Thursday, March 17, 2005

The Social Welfare Function

Arnold Kling asks:

Does the usefulness of the concept of a social welfare function stand or fall on its mathematical properties?

And I answer:

The concept of a "social welfare function" (with or without mathematical properties) is meaningless. You can write equations until kingdom come, but no equation you write can make commensurate the happiness or unhappiness of individuals.

Consider the case in which a nation (call it US) is formed in order to defend its citizens from outside attack by an enemy nation (call it AQ). (That's the main reason the United States was formed, strange as it may now seem.) Assuming that the citizens of US are unanimous in their opposition to AQ, and unanimous in their support of measures taken to deter AQ, each of them will be happier if their unified support actually deters an attack by AQ. But AQ will be unhappy (or less happy) because it can't attack US with impunity. The happiness of US (even if it could be expressed mathematically), isn't offset by the unhappiness of AQ (even if it could be expressed mathematically). In fact, US's happiness is increased by AQ's unhappiness, even though neither can be quantified.

Suppose, however, that a faction of US citizens (call it LW) is unhappy because of certain actions being taken to prevent an attack by AQ. The actions that make LW unhappy don't make me unhappy. In fact, they add to my happiness because I despise LW; anything that makes LW unhappy makes me happier. Thus, I'll continue to be happy, despite LW's unhappiness, unless and until (a) LW's unhappiness leads to a political decision to stop defending US against AQ or (b) AQ attacks US successfully.
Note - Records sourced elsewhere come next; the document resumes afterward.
formula; symmetry; case; theory; remark; V/N [Å^3/atom]; experiment
layered Li2MnO3; C2/m; +0.8% uniaxial strain along [010]; CHGNet 0.3.0 (machine-learned potential); -; 8.7; unstrained Li2MnO3 (C2/m): volume 8.24 Å³/atom (diffraction)
hexagonal sodium antimonide; -; 1.5 GPa; CHGNet 0.3.0 (machine-learned potential); -; 27.9; Na3Sb (P63/mmc) at ambient pressure: volume 29.48 Å³/atom (diffraction)
MgCuPBr; #160; -; DFT (LDA); -; 19.5; -
SiSbCl; #156; -; DFT (LDA); -; 24.0; -
ordered Cd0.5Zn0.5O; #160; +1.5% equibiaxial strain in (10-10); DFT (r2SCAN); -; 14.0; -
CSi2; #156; -; rev-vdW-DF2; -; 12.9; -
ordered Ga0.25Al0.75N; #215; +2% equibiaxial strain in (001); WC; -; 10.9; -
baddeleyite-type hafnium oxide; -; -; DFT (PBE); -; 11.7; volume 11.53 Å³/atom (diffraction)
galena (PbS); Fm-3m; -; DFT (PBEsol); -; 25.7; volume 26.06 Å³/atom (250 K, diffraction)
zinc pyroarsenate (Zn2As2O7); #12; -; PET-OMat-S+D3(BJ) (machine-learned potential); -; 12.2; Zn2As2O7 (C2/c): volume 12.13 Å³/atom (240 K, diffraction)
PbCdS2; R3m; -; DFT (LDA); -; 28.3; -
CaMg4Y; #187; +1.6% equibiaxial strain in (0001); DFT (PBEsol); -; 26.9; -
zinc metasilicate (ZnSiO3); #12; ε_[010] = +2%, uniaxial; rigid-ion Morse (force field); doubtful: it relaxed to a cell whose proportions differ from the given one's by over 8%; 10.8; unstrained ZnSiO3 (C2/c): volume 11.05 Å³/atom (diffraction)
TaNb2CN2; #12; 8 GPa; SevenNet-l3i5 (machine-learned potential); -; 10.8; -
Hf2CN; #164; -; PET-MAD-S 1.6 (machine-learned potential); -; 12.0; -
dhcp aluminum; #194; initial symmetry P63/mmc; DFT (LDA); -; 15.8; Al (Fm-3m): volume 16.41 Å³/atom (diffraction)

Calculated properties

DFT-r2SCAN predicts that S on the Ge site (site 1 of 3) in GeSi in P3m1, trigonal (site fraction 1/12) (remark: doubtful: it includes the strain energy of another functional's geometry) has a substitution energy E_sub of 1.3 eV. MACE-MPA-0 (machine-learned potential) gives O on the N site in C₂HfN₂Nb₃ in P-6m2, hexagonal (site fraction 1/8) a substitution energy E_sub of -1.7 eV. DFT-PBE gives Sn on the As site in AsIn₂Sb in P-4m2, tetragonal (site fraction 1/8) (remark: doubtful) a substitution energy E_sub of 0.9 eV. DFT-r2SCAN predicts that K substituting for Rb in rock-salt RbH in Fm-3m (1 in 27) (remark: doubtful) has a substitution energy E_sub of 0.0 eV. PET-MAD-S 1.6 (machine-learned potential) gives Si on the Al site (site 2 of 4) in Al₄TaTi in Imma, orthorhombic (site fraction 1/16) a substitution energy E_sub of 0.1 eV. DFT-PBE predicts that Te on the Se site in a sheet of GeSe (site fraction 1/18) has a substitution energy E_sub of 0.4 eV. DFT-PBEsol gives In on the Zn site in H₄N₂SeZn in P2₁, monoclinic (site fraction 1/4) a substitution energy E_sub of 1.5 eV. DFT (LDA) predicts that S on the As site in Al₄AsP₃ in R3m, rhombohedral (site fraction 1/4) (remark: doubtful: it includes the strain energy of another functional's geometry) has a substitution energy E_sub of -0.4 eV. DFT-PBEsol predicts that B on the N site in MoN₂Ti in P-3m1, trigonal (site fraction 1/18) has a substitution energy E_sub of 3.1 eV. DFT-PBEsol gives B on the C site (next to 6 Ta) in Al₂C₂Ta₃Ti in P3m1, trigonal (site fraction 1/8) a substitution energy E_sub of 0.3 eV. DFT-PBEsol predicts that V substituting for Ti (site 1 of 2) in Zr2Ti3N5 in R-3m (1 in 12) has a substitution energy E_sub of 1.6 eV. SevenNet-0+D3(BJ) (machine-learned potential) gives Cl on the Se site (site 3 of 4) in Bi₃Sb₃Se₄Te₅ in P1, triclinic (site fraction 1/8) a substitution energy E_sub of -0.8 eV.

I could go on, but I think you get the idea. My happiness (or unhappiness) is mine, and yours is yours. The best we can say is that voluntary exchange in free markets, protected by strict enforcement of laws against force and fraud, would make almost everyone happier -- and wealthier. So much wealthier that there'd be plenty of money with which to buy off the free-loaders. But that's another story.